Sydney’s property market, the largest in the country, has been receiving even more attention than usual in recent weeks. After an prolonged period of enormous house price growth, which has seen the median property in the city rise by 15.53% over the past 12 months to a mind boggling $938,440, there are increasing signs that the boom times are coming to an end.
Sentiment has softened substantially, as evident in recent surveys from Westpac and the NAB, while investor activity, one of the chief catalysts behind the recent surge in prices, is slowing following a raft of regulatory measures introduced by APRA, the banking regulator.
Now, after an unprecedented period of demand, auction clearance rates are starting to roll over, albeit from very elevated levels.
According to analysis conducted by CoreLogic RP Data, of the 1,024 properties auctioned in Sydney last weekend, only 61.3% sold at auction. This, as they note, was a far cry from the strength seen earlier in the year when the city recorded clearance rates of over 80% for 22 consecutive weeks.
Now, Sydney’s property market is about to receive a massive litmus test, perhaps the largest seen in the past two years.
This weekend there will be 1,450 auctions held across the city, the largest number since March and significantly higher than the 1,259 auctions held on the same weekend last year.

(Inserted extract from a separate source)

PrZr2F11 (No. 72) by r²SCAN (remark: 4f levels left out) => pressure coefficient of the band gap dE_g/dP 41.2 meV/GPa, calculated band gap volume deformation potential -3.52 eV, calculated logarithmic volume derivative of the minimum direct bandgap -3.89 eV, bulk modulus under hydrostatic loading 85.6 GPa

Many, whether vendors, buyers, homeowners or just those generally interested in whether or not it can continue to defy deteriorating fundamentals, will be watching the results closely.
Deutsche Bank noted this week that clearance rates of 60-70% are “hardly” a cause for concern, noting that actual falls in prices tend to be associated with clearance rates of around 45% in Sydney and 55% in Melbourne.
There is a lot of stock coming onto the market at a time when sentiment is weakening, right when prices are sitting at the highest level on record.
Given a combination of the three, the risk of a similar outcome to last weekend, or weaker, is building.